We recently took our first trip to Lake Tahoe and were blown away by the vastness of this incredible place. As we visited in May, it was in between the Winter and Summer seasons and so on the quiet side, but this was fine for us. We took the four hour car ride with our four month old daughter, Holly, and our nine year old Jack Russell Terrier, Jasper, and I’m not sure who was more demanding! Jasper has never been one for cars so didn’t enjoy the journey very much, however after spending so long in her car seat Holly was feeling a tad frustrated by the time we arrived!
We stayed in the two star Pine Cone Acre Motel, at South Lake Tahoe. I came across this little motel via Craigslist and was a bit concerned it was going to be a little too basic. However when we arrived we were pleasantly surprised. The owner was warm and welcoming, as were her two pooches Jessie and Charli. As we entered our lodging for the next two nights we discovered the room had two double beds and a small kitchen with fridge, microwave, cooker and a little table and chairs, not to mention cable and free wifi. All for $70 a night, you couldn’t ask for much more!
After unpacking our things (and Miss Holly’s many suitcases), we decided to take a wander down to the lake.
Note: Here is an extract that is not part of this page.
0.986], [3.961, 6.714, 2.925], [5.744, 8.178, 2.94], [5.762, 9.505, 0.981], [3.869, 5.402, 4.906], [3.849, 6.815, 6.899], [5.787, 8.186, 6.882], [5.784, 9.473, 4.912]]}}, "second_layer": {"material": "Si0.9375Sn0.0625", "cell": "one special quasirandom structure of 32 atoms", "unstrained_a_by_Vegards_law_A": 5.5, "mean_strain_in_plane_percent": -1.24, "strain_along_growth_axis_percent": 0.61, "mean_tensile_stress_in_plane_GPa": -2.6, "mean_bond_lengths_A": {"Si–Si": 2.348, "Si–Sn": 2.511}, "band_gap_eV": {"HSE06": 0.806, "HSE06 with spin–orbit coupling": 0.778}, "HSE06_valleys_above_conduction_edge_eV": {"Δ": [0.15, 0.16, 0.0], "X": [0.29, 0.25, 0.02], "L": [1.24, 1.25, 1.03, 1.02], "Γ": [2.06]}, "splitting_of_top_two_valence_bands_from_its_parents_under_this_strain_eV": 0.067, "small_cells_own_highest_level_above_the_valence_edge_eV": 0.018, "structure_before_relaxing": {"cell_A": [[7.682, 0.0, 0.0], [0.0, 10.864, 0.0], [0.0, 0.0, 7.836]], "symbols": ["Si", "Si", "Si", "Si", "Si", "Si", "Si", "Si", "Si", "Si", "Si", "Si", "Si", "Sn", "Si", "Si", "Si", "Si", "Si", "Si", "Si", "Si", "Si", "Si", "Si", "Si", "Si", "Si", "Si", "Si", "Si", "Sn"], "positions_A": [[0.0, 0.0, 0.98], [0.0, 1.358, 2.939], [1.92, 2.716, 2.939], [1.92, 4.074, 0.98], [0.0, 0.0, 4.898], [0.0, 1.358, 6.857], [1.92, 2.716, 6.857], [1.92, 4.074, 4.898], [0.0, 5.432, 0.98], [0.0, 6.79, 2.939], [1.92, 8.148, 2.939], [1.92, 9.506, 0.98], [0.0, 5.432, 4.898], [0.0, 6.79, 6.857], [1.92, 8.148, 6.857], [1.92, 9.506, 4.898], [3.841, 0.0, 0.98], [3.841, 1.358, 2.939], [5.762, 2.716, 2.939], [5.762, 4.074, 0.98], [3.841, 0.0, 4.898], [3.841, 1.358, 6.857], [5.762, 2.716, 6.857], [5.762, 4.074, 4.898], [3.841, 5.432, 0.98], [3.841, 6.79, 2.939], [5.762, 8.148, 2.939], [5.762, 9.506, 0.98], [3.841, 5.432, 4.898], [3.841, 6.79, 6.857], [5.762, 8.148, 6.857], [5.762, 9.506, 4.898]]}, "structure_after_relaxing": {"cell_A": [[7.682, 0.0, 0.0], [0.0, 10.864, 0.0], [0.0, 0.0, 7.826]], "symbols": ["Si", "Si", "Si", "Si", "Si", "Si", "Si", "Si", "Si", "Si", "Si", "Si", "Si", "Sn", "Si", "Si", "Si", "Si", "Si", "Si", "Si", "Si", "Si", "Si", "Si", "Si", "Si", "Si", "Si", "Si", "Si", "Sn"], "positions_A": [[0.004, 0.007, 0.979], [0.019, 1.378, 2.918], [1.941, 2.722, 2.917], [1.938, 4.035, 0.995], [0.114, 0.104, 4.892], [0.019, 1.379, 6.866], [1.92, 2.749, 6.864], [1.939, 4.044, 4.871], [0.016, 5.311, 1.092], [0.023, 6.752, 2.911], [1.927, 8.156, 2.93], [1.939, 9.529, 0.995], [-0.002, 5.343, 4.772], [0.021, 6.753, 6.862], [2.033, 8.261, 6.845], [1.943, 9.535, 4.87], [3.838, 0.034, 1.001], [3.825, 1.377, 2.92], [5.743, 2.696, 2.935], [5.739, 4.038, 0.996], [3.733, 0.133, 4.878], [3.824, 1.383, 6.868], [5.763, 2.723, 6.846], [5.741, 4.041, 4.871], [3.817, 5.412, 0.98], [3.822, 6.754, 2.915], [5.762, 8.05, 2.817], [5.742, 9.528, 1.006], [3.84, 5.441, 4.889], [3.812, 6.76, 6.868], [5.64, 8.155, 6.975], [5.748, 9.514, 4.872]]}}, "superlattice_before_relaxing": {"cell_A": [[7.682, 0.0, 0.0], [0.0, 10.864, 0.0], [0.0, 0.0, 31.368]], "symbols": ["Si", "Si", "Ge", "Ge", "Si", "Si", "Ge", "Si", "Si", "Ge", "Sn", "Si", "Ge", "Si", "Si", "Si", "Si", "Si", "Si", "Si", "Ge", "Si", "Si", "Si", "Si", "Si", "Si", "Si", "Ge", "Ge", "Si", "Si", "Si", "Si", "Ge", "Ge", "Si", "Si", "Ge", "Si", "Si", "Ge", "Sn", "Si", "Ge", "Si", "Si", "Si", "Si", "Si", "Si", "Si", "Ge", "Si", "Si", "Si", "Si", "Si", "Si", "Si", "Ge", "Ge", "Si", "Si", "Si", "Si", "Si", "Si", "Si", "Si", "Si", "Si", "Si", "Si", "Si", "Si", "Si", "Sn", "Si", "Si", "Si", "Si", "Si", "Si", "Si", "Si", "Si", "Si", "Si", "Si", "Si", "Si", "Si", "Si", "Si", "Sn", "Si", "Si", "Si", "Si", "Si", "Si", "Si", "Si", "Si", "Si", "Si", "Si", "Si", "Sn", "Si", "Si", "Si", "Si", "Si", "Si", "Si", "Si", "Si", "Si", "Si", "Si", "Si", "Si", "Si", "Si", "Si", "Sn"], "positions_A": [[7.652, 0.033, 0.966], [7.654, 1.319, 2.947], [1.912, 2.693, 2.962], [1.919, 4.102, 0.982], [7.649, 0.024, 4.928], [7.631, 1.348, 6.875], [1.92, 2.691, 6.861], [1.923, 4.054, 4.912], [7.634, 5.423, 0.941], [7.566, 6.705, 2.923], [1.94, 8.189, 2.934], [1.917, 9.621, 0.863], [7.66, 5.402, 4.959], [7.671, 6.811, 6.903], [1.892, 8.185, 6.888], [1.894, 9.586, 5.028], [3.868, 0.031, 0.961], [3.868, 1.341, 2.924], [5.769, 2.71, 2.936], [5.767, 4.033, 0.962], [3.872, 0.025, 4.934], [3.889, 1.366, 6.9], [5.761, 2.719, 6.882], [5.763, 3.989, 4.925], [3.894, 5.422, 0.986], [3.961, 6.714, 2.925], [5.744, 8.178, 2.94], [5.762, 9.505, 0.981], [3.869, 5.402, 4.906], [3.849, 6.815, 6.899], [5.787, 8.186, 6.882], [5.784, 9.473, 4.912], [7.652, 0.033, 8.824], [7.654, 1.319, 10.805], [1.912, 2.693, 10.82], [1.919, 4.102, 8.84], [7.649, 0.024, 12.786], [7.631, 1.348, 14.733], [1.92, 2.691, 14.719], [1.923, 4.054, 12.77], [7.634, 5.423, 8.799], [7.566, 6.705, 10.781], [1.94, 8.189, 10.792], [1.917, 9.621, 8.721], [7.66, 5.402, 12.817], [7.671, 6.811, 14.761], [1.892, 8.185, 14.746], [1.894, 9.586, 12.886], [3.868, 0.031, 8.819], [3.868, 1.341, 10.782], [5.769, 2.71, 10.794], [5.767, 4.033, 8.82], [3.872, 0.025, 12.792], [3.889, 1.366, 14.758], [5.761, 2.719, 14.74], [5.763, 3.989, 12.783], [3.894, 5.422, 8.844], [3.961, 6.714, 10.783], [5.744, 8.178, 10.798], [5.762, 9.505, 8.839], [3.869, 5.402, 12.764], [3.849, 6.815, 14.757], [5.787, 8.186, 14.74], [5.784, 9.473, 12.77], [0.004, 0.007, 16.695], [0.019, 1.378, 18.634], [1.941, 2.722, 18.633], [1.938, 4.035, 16.711], [0.114, 0.104, 20.608], [0.019, 1.379, 22.581], [1.92, 2.749, 22.58], [1.939, 4.044, 20.587], [0.016, 5.311, 16.808], [0.023, 6.752, 18.627], [1.927, 8.156, 18.645], [1.939, 9.529, 16.71], [7.68, 5.343, 20.488], [0.021, 6.753, 22.578], [2.033, 8.261, 22.561], [1.943, 9.535, 20.586], [3.838, 0.034, 16.717], [3.825, 1.377, 18.636], [5.743, 2.696, 18.651], [5.739, 4.038, 16.712], [3.733, 0.133, 20.594], [3.824, 1.383, 22.584], [5.763, 2.723, 22.562], [5.741, 4.041, 20.587], [3.817, 5.412, 16.696], [3.822, 6.754, 18.631], [5.762, 8.05, 18.533], [5.742, 9.528, 16.722], [3.84, 5.441, 20.605], [3.812, 6.76, 22.584], [5.64, 8.155, 22.691], [5.748, 9.514, 20.588], [0.004, 0.007, 24.521], [0.019, 1.378, 26.46], [1.941, 2.722, 26.459], [1.938, 4.035, 24.537], [0.114, 0.104, 28.434], [0.019, 1.379, 30.407], [1.92, 2.749, 30.406], [1.939, 4.044, 28.413], [0.016, 5.311, 24.634], [0.023, 6.752, 26.453], [1.927, 8.156, 26.471], [1.939, 9.529, 24.536], [7.68, 5.343, 28.314], [0.021, 6.753, 30.404], [2.033, 8.261, 30.387], [1.943, 9.535, 28.412], [3.838, 0.034, 24.543], [3.825, 1.377, 26.462], [5.743, 2.696, 26.477], [5.739, 4.038, 24.538], [3.733, 0.133, 28.42], [3.824, 1.383, 30.41], [5.763, 2.723, 30.388], [5.741, 4.041, 28.413], [3.817, 5.412, 24.522], [3.822, 6.754, 26.457], [5.762, 8.05, 26.359], [5.742, 9.528, 24.548], [3.84, 5.441, 28.431], [3.812, 6.76, 30.41], [5.64, 8.155, 30.517], [5.748, 9.514, 28.414]]}, "superlattice_after_relaxing": {"cell_A": [[7.682, 0.0, 0.0], [0.0, 10.864, 0.0], [0.0, 0.0, 31.368]], "symbols": ["Si", "Si", "Ge", "Ge", "Si", "Si", "Ge", "Si", "Si", "Ge", "Sn", "Si", "Ge", "Si", "Si", "Si", "Si", "Si", "Si", "Si", "Ge", "Si", "Si", "Si", "Si", "Si", "Si", "Si", "Ge", "Ge", "Si", "Si", "Si", "Si", "Ge", "Ge", "Si", "Si", "Ge", "Si", "Si", "Ge", "Sn", "Si", "Ge", "Si", "Si", "Si", "Si", "Si", "Si", "Si", "Ge", "Si", "Si", "Si", "Si", "Si", "Si", "Si", "Ge", "Ge", "Si", "Si", "Si", "Si", "Si", "Si", "Si", "Si", "Si", "Si", "Si", "Si", "Si", "Si", "Si", "Sn", "Si", "Si", "Si", "Si", "Si", "Si", "Si", "Si", "Si", "Si", "Si", "Si", "Si", "Si", "Si", "Si", "Si", "Sn", "Si", "Si", "Si", "Si", "Si", "Si", "Si", "Si", "Si", "Si", "Si", "Si", "Si", "Sn", "Si", "Si", "Si", "Si", "Si", "Si", "Si", "Si", "Si", "Si", "Si", "Si", "Si", "Si", "Si", "Si", "Si", "Sn"], "positions_A": [[7.656, 0.044, 0.935], [7.648, 1.296, 2.948], [1.919, 2.653, 3.001], [1.944, 4.041, 1.016], [7.646, 0.005, 4.937], [7.631, 1.334, 6.885], [1.921, 2.68, 6.876], [1.916, 4.048, 4.927], [7.635, 5.286, 1.094], [7.558, 6.7, 2.969], [1.936, 8.188, 2.894], [1.946, 9.659, 0.83], [7.657, 5.403, 5.004], [7.671, 6.794, 6.947], [1.888, 8.167, 6.906], [1.884, 9.553, 5.027], [3.863, 0.102, 0.966], [3.867, 1.318, 2.976], [5.754, 2.682, 2.957], [5.731, 3.976, 0.966], [3.868, -0.016, 4.965], [3.886, 1.348, 6.918], [5.758, 2.705, 6.895], [5.765, 3.982, 4.937], [3.879, 5.416, 0.968], [3.96, 6.71, 2.913], [5.737, 8.184, 2.977], [5.73, 9.547, 1.046], [3.866, 5.395, 4.901], [3.846, 6.797, 6.909], [5.787, 8.165, 6.916], [5.788, 9.449, 4.956], [7.653, 0.018, 8.838], [7.654, 1.304, 10.821], [1.914, 2.676, 10.841], [1.919, 4.084, 8.861], [7.646, 0.019, 12.807], [7.642, 1.32, 14.773], [1.92, 2.682, 14.757], [1.925, 4.032, 12.794], [7.634, 5.404, 8.83], [7.565, 6.689, 10.805], [1.941, 8.177, 10.841], [1.917, 9.6, 8.749], [7.655, 5.372, 12.83], [7.678, 6.799, 14.748], [1.891, 8.175, 14.797], [1.896, 9.589, 12.94], [3.865, 0.016, 8.84], [3.868, 1.326, 10.801], [5.768, 2.692, 10.816], [5.765, 4.016, 8.841], [3.878, 0.023, 12.816], [3.88, 1.338, 14.804], [5.763, 2.703, 14.806], [5.762, 3.95, 12.82], [3.892, 5.407, 8.859], [3.962, 6.696, 10.802], [5.743, 8.164, 10.805], [5.76, 9.493, 8.856], [3.874, 5.379, 12.784], [3.847, 6.808, 14.768], [5.792, 8.176, 14.716], [5.785, 9.464, 12.764], [0.001, -0.003, 16.726], [0.023, 1.398, 18.633], [1.931, 2.759, 18.598], [1.911, 4.092, 16.68], [0.117, 0.12, 20.6], [0.018, 1.392, 22.571], [1.92, 2.76, 22.565], [1.945, 4.049, 20.572], [0.012, 5.445, 16.657], [0.028, 6.76, 18.585], [1.925, 8.158, 18.673], [1.912, 9.493, 16.739], [7.681, 5.338, 20.441], [0.021, 6.771, 22.529], [2.038, 8.278, 22.545], [1.952, 9.559, 20.583], [3.843, -0.032, 16.709], [3.822, 1.397, 18.581], [5.755, 2.719, 18.63], [5.772, 4.091, 16.709], [3.732, 0.172, 20.561], [3.827, 1.4, 22.564], [5.766, 2.736, 22.549], [5.739, 4.046, 20.576], [3.83, 5.414, 16.714], [3.82, 6.757, 18.639], [5.763, 8.043, 18.496], [5.773, 9.491, 16.659], [3.843, 5.449, 20.606], [3.816, 6.776, 22.574], [5.64, 8.18, 22.657], [5.742, 9.539, 20.54], [0.004, 0.022, 24.507], [0.019, 1.392, 26.445], [1.94, 2.739, 26.439], [1.938, 4.054, 24.517], [0.119, 0.109, 28.413], [0.007, 1.408, 30.368], [1.92, 2.761, 30.37], [1.938, 4.067, 28.39], [0.015, 5.334, 24.6], [0.023, 6.772, 26.426], [1.927, 8.17, 26.427], [1.94, 9.547, 24.51], [7.685, 5.377, 28.301], [0.022, 6.763, 30.423], [2.039, 8.272, 30.329], [1.944, 9.535, 28.359], [3.84, 0.05, 24.52], [3.827, 1.394, 26.441], [5.746, 2.716, 26.456], [5.743, 4.055, 24.518], [3.731, 0.136, 28.392], [3.834, 1.414, 30.362], [5.762, 2.74, 30.324], [5.745, 4.08, 28.378], [3.82, 5.427, 24.509], [3.823, 6.774, 26.437], [5.762, 8.07, 26.353], [5.744, 9.542, 24.53], [3.839, 5.464, 28.41], [3.82, 6.768, 30.399], [5.639, 8.166, 30.552], [5.75, 9.521, 28.43]]}, "run_times": ["r²SCAN+rVV10 relaxation of a strained layer in VASP, 2 runs (32 atoms): 843 to 934 s each on 16 vCPUs (AMD EPYC, Intel Xeon).", "r²SCAN and HSE06 levels of a strained layer in VASP, 2 runs (32 atoms): 399 to 1,076 s each on 16 vCPUs (AMD EPYC, Intel Xeon).", "r²SCAN levels of a strained layer, without and with spin–orbit coupling, in VASP, 2 runs (32 atoms): 296 to 568 s each on 16 vCPUs (AMD EPYC, Intel Xeon).", "r²SCAN relaxation of the superlattice in VASP (128 atoms): 839 s on 60 vCPUs (AMD EPYC)."]}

We drove via the Keys, which seems to be a hot spot for the wealthy and their yachts although it was pretty quiet and the small play area and pool were shut. After that we arrived at the nearest dog-friendly beach, Kiva Beach. As it was out of season the drive down from the main road was closed, so we parked up and wandered down to the beach. Halfway down it got a little like an off-road trail and the buggy’s suspension was tested as Holly was jolted all over the place, but we got there in one piece. It was quiet but provided a beautiful view over the lake, with the snow-capped mountains behind us. Jasper had a lovely play in the sea and Holly pressed her toes in the sand for the first time.
That night we left Jasper curled up in his bed and ventured to the nearby Murphy’s Irish Pub. As they have an outside terrace area, we could have brought Jasper along with us, but as he prefers to be constantly on the go and isn’t keen on being made to sit next to us calmly, we opted for a peaceful evening. The pub had a welcoming atmosphere and the ice cream cocktails were an instant hit. There was some live music playing on the terrace, which occasionally drifted into the restaurant area and we unwound with a couple of drinks and some chicken wings.
The next day we decided to venture west of the lake and headed to Emerald Bay. The drive there provided us with some spectacular views and when we parked up the ridge in front of us jutted out directly over the bay and we took the opportunity to take a few good photos and breathe in the fresh Tahoe air.
Unfortunately no dogs are allowed on the trail down to the bay, so we piled back in the car and proceeded further along the coast, taking in the scenery as we went. Eventually we ended up near the Olympic Park at Squaw Village so decided to take a detour and have a look. As we parked up, we couldn’t believe there were still skiers on the snow-covered mountains in front of us – it was May!
We had a wander around the village, which provides a few clothes shops, small eateries and access to the cable car which takes you up to High Camp. At 8200 feet up, you can enjoy shopping, dining, sightseeing and ice skating at the Olympic Ice Pavilion as well as an enormous heated free-form swimming pool and a jacuzzi with apparently amazing views. Unfortunately Jasper was not permitted on the ride up there, so we had to pass, but it is a very poplar attraction.
After a wander round the village, we returned the the motel to once again drop Jasper off as we had decided a refueling was in order. We walked next door to The Cantina Bar & Grill, which has been voted Best Mexican Restaurant 10 years running and Tahoe’s Best Margarita’s – of course I had to sample this for myself! I opted for the Blue Lagoon Margarita and it was yummy! For the next few hours, we had a Mexican feast including burritos, enchiladas, tamales and the recommended special fish tacos, which were lovely. The place was definitely a great find!
On or final day we said goodbye to the Pine Cone Acre and drove up the Eastern side of the Lake for a trip to Virginia City. Driving over the state line into Nevada we got an immediate view of the many casino’s available to those in the gambling mind, as well as more great views of the Nevada terrain. Once we arrived at Virginia City, we knew we were in for a treat. The site of a world-famous gold and silver mining boom, the city has been preserved in it’s 1865 origins and provides a great experience of the old West. Here we wandered down streets past cowboys complete with spurs and saloon ladies in full attire. We took our time, browsing at the leather shops and Western bars, but making sure to wrap up a little more as at 6200 feet it’s a little chilly. For $11 each you can ride the authentic steam train, taking a 35 minute historic tour to Gold Hill. Here the conductor tells the story of Nevada’s late 19th century mining boom, when the V&T was built and Virginia City was the richest city on earth. Dogs are allowed on the trains, however due to Jasper’s hyperactivity, we decided to give it a miss.